» **WHAT THE EXERCISE ASKS**
According to the passage on AML/CTF regulation and transaction reporting, what is crucial within business sectors that are new to financial regulation to increase their ability to become compliant?

Businesses that have been subject to AML/CTF regulations for longer periods of time are likely to be better placed to monitor transactions more effectively and to submit more reports even if the proportion of all transactions that might be illicit were to remain the same. The experience of Australian businesses included in the AML/CTF regime strongly suggests that capacity building within business sectors that are new to financial regulation is crucial to increase their ability to become compliant (Walters et al. forthcoming). The relationship between business sector—financial, money service and non-financial businesses—and lodging suspect transaction reports, however, is likely to be more complicated than a lack of capacity in some industries.

» **EXTRACTED INFORMATION**
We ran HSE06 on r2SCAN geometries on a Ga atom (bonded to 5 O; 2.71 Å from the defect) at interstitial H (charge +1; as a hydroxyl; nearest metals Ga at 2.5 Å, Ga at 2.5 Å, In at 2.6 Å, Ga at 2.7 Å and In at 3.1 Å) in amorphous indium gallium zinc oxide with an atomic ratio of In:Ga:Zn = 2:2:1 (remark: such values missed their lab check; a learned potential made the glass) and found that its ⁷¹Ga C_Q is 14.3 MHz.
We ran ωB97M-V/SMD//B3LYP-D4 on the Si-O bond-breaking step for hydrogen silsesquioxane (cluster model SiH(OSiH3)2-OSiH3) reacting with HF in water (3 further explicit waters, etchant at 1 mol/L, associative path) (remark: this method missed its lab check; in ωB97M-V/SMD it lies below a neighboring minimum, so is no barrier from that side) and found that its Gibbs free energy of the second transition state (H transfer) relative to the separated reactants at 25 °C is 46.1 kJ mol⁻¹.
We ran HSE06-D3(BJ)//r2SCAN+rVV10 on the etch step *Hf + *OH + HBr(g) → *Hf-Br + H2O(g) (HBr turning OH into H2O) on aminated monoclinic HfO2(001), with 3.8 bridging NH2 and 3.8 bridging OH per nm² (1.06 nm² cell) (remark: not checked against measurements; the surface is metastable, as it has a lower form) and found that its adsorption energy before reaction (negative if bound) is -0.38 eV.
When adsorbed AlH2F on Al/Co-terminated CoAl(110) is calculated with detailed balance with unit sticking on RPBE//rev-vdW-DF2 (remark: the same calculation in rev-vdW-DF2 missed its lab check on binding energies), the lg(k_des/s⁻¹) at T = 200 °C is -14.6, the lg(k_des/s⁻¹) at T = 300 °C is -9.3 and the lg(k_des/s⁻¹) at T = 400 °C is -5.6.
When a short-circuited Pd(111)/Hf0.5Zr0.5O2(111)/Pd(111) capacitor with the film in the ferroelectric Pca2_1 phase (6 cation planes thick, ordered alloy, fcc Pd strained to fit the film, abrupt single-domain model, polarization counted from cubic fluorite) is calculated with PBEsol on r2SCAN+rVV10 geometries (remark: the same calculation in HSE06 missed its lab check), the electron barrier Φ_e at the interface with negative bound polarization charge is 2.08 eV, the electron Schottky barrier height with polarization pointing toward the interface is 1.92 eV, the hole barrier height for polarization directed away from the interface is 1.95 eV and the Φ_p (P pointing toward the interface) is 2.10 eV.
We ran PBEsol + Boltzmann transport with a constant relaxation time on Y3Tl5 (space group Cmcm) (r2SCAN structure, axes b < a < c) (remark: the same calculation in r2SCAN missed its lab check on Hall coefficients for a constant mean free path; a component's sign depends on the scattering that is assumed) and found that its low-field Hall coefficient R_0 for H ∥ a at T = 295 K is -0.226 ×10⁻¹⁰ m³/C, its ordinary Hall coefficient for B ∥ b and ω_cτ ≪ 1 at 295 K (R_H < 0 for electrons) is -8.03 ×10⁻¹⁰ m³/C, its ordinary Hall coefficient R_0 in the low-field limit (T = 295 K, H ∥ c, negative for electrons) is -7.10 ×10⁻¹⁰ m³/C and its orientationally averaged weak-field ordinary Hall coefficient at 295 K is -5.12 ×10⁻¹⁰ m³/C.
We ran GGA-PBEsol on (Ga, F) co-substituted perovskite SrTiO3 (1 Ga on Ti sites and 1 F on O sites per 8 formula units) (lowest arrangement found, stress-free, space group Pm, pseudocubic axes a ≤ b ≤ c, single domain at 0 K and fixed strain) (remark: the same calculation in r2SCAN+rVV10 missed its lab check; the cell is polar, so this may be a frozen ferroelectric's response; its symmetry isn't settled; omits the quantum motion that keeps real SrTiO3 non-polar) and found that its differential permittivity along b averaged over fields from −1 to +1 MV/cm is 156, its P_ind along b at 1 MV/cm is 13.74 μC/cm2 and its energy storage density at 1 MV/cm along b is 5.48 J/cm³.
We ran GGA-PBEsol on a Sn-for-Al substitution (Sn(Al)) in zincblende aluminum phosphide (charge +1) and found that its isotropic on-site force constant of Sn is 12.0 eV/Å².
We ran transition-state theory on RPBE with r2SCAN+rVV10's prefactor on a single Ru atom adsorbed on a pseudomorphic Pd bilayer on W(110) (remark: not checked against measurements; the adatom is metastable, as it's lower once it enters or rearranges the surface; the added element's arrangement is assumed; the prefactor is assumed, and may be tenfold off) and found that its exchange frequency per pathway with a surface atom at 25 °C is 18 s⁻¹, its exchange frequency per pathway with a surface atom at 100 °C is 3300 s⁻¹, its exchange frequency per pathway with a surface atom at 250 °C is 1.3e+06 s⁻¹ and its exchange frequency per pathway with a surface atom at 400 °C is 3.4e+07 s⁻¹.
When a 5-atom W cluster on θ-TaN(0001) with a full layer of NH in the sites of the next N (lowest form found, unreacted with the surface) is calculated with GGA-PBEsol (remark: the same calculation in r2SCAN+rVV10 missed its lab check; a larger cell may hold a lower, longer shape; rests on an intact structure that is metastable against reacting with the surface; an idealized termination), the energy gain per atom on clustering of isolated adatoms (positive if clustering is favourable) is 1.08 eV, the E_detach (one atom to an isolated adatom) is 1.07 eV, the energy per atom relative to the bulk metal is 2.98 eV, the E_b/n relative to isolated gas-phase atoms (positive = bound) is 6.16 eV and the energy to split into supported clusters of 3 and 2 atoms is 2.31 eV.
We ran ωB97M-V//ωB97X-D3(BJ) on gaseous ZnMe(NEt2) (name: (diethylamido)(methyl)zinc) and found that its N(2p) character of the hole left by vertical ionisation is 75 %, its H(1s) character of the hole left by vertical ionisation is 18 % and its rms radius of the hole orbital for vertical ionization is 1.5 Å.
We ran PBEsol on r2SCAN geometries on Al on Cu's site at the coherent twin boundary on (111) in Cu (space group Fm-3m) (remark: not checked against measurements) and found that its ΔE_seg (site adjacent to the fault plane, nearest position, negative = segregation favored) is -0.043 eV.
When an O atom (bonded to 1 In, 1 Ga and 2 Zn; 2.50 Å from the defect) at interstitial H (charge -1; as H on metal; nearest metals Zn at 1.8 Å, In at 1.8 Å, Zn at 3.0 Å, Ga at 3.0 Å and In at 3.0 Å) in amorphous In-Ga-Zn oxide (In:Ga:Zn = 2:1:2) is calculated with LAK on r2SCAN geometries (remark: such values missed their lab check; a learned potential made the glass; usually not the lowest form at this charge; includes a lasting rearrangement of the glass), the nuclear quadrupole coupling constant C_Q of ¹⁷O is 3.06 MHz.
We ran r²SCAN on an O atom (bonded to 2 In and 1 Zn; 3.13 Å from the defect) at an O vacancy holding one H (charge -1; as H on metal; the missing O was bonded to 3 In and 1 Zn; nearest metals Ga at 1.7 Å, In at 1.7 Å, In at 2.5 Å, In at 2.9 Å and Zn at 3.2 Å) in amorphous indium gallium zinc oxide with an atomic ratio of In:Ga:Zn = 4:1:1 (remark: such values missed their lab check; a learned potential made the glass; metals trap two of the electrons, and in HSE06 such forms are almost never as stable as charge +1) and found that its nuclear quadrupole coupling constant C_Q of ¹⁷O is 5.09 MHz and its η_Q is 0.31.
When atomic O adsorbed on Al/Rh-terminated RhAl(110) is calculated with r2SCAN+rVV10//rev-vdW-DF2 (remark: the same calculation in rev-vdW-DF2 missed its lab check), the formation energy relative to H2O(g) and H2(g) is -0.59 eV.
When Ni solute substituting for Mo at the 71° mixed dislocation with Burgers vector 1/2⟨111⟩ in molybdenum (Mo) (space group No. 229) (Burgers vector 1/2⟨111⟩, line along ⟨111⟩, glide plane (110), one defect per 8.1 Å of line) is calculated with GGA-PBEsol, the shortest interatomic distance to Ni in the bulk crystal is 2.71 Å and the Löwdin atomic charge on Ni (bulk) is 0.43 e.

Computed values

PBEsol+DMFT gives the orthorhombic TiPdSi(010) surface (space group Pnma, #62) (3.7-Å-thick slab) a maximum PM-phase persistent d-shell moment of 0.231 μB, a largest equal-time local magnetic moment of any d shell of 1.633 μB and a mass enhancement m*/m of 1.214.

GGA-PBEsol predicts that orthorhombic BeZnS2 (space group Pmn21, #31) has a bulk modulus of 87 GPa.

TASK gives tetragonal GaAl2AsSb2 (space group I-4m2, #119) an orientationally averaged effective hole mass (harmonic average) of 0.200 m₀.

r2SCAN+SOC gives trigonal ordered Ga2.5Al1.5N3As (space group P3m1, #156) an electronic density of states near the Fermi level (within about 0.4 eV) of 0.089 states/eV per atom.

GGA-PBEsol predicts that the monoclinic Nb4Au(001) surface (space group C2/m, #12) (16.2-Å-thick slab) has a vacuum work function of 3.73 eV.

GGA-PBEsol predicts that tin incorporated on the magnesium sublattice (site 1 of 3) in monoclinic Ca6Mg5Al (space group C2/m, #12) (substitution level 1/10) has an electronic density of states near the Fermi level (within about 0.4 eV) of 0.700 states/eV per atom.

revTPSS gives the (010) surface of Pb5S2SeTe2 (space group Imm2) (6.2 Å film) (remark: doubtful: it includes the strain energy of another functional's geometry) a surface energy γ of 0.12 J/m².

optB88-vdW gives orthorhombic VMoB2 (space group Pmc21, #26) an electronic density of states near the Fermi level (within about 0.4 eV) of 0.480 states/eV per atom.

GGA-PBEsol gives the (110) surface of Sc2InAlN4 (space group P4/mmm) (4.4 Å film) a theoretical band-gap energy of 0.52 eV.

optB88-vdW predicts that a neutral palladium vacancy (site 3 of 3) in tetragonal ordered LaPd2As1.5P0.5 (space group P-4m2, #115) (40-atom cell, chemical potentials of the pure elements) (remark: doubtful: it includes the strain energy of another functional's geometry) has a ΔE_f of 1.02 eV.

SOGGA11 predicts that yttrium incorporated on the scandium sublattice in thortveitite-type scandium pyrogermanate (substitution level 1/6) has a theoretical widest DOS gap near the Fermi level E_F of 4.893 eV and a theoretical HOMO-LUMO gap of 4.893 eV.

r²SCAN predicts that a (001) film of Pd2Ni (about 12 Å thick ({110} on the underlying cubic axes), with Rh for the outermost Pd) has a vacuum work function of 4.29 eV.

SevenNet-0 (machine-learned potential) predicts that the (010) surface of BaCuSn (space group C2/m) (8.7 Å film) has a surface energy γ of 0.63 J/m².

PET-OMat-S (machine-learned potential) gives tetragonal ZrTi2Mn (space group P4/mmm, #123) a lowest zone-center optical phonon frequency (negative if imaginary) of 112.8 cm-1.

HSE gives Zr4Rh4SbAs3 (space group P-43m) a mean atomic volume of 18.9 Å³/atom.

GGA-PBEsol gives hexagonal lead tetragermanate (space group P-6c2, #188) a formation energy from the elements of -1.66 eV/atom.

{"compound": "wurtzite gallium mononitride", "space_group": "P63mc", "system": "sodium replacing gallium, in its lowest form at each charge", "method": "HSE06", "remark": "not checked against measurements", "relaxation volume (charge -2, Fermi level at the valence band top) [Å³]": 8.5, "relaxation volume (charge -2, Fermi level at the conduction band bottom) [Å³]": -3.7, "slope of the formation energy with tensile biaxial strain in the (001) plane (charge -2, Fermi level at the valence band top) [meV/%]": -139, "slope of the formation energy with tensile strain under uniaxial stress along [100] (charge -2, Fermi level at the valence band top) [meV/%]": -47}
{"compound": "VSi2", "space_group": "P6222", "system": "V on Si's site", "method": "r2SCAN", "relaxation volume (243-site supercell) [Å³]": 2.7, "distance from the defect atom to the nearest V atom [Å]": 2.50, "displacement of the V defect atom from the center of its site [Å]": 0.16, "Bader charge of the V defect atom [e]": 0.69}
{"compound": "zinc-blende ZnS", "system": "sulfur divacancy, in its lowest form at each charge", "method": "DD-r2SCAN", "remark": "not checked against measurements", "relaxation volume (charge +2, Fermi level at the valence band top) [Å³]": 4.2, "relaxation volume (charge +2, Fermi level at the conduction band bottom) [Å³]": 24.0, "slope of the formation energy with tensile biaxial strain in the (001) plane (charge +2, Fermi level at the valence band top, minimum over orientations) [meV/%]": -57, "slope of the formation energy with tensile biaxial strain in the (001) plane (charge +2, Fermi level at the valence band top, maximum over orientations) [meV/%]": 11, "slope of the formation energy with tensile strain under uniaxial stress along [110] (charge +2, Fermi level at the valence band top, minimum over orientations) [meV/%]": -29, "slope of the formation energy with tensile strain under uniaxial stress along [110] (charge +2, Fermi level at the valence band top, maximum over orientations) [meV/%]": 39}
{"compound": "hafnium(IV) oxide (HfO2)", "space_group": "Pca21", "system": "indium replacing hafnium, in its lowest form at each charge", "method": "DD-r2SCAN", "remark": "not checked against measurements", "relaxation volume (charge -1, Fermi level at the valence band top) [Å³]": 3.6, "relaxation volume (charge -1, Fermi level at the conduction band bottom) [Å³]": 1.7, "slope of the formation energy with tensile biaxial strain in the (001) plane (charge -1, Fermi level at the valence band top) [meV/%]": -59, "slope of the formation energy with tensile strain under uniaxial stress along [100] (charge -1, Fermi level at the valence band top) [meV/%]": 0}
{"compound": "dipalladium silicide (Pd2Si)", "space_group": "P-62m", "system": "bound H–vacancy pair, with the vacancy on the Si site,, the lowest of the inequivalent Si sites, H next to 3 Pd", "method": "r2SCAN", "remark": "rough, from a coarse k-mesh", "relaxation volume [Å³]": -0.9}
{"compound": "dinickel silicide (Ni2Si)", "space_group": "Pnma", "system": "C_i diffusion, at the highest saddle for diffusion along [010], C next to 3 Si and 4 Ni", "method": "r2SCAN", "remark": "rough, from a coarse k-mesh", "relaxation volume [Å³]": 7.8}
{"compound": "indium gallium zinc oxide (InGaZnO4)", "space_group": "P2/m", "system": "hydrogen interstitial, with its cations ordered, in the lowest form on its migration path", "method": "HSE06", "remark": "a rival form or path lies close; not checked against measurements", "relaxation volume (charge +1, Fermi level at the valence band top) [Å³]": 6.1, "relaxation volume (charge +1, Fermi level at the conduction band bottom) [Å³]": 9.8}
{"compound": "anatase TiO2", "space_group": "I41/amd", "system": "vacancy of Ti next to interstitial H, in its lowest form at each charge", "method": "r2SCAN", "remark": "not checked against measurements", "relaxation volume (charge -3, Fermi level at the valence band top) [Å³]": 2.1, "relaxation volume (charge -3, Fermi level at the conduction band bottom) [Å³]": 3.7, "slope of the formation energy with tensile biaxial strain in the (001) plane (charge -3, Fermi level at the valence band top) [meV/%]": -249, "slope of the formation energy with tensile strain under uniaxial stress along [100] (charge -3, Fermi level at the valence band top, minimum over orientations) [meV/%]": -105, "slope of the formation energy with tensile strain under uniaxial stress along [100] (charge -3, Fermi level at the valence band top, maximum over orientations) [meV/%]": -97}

» **OUTPUT OF THE EXERCISE**
Capacity building.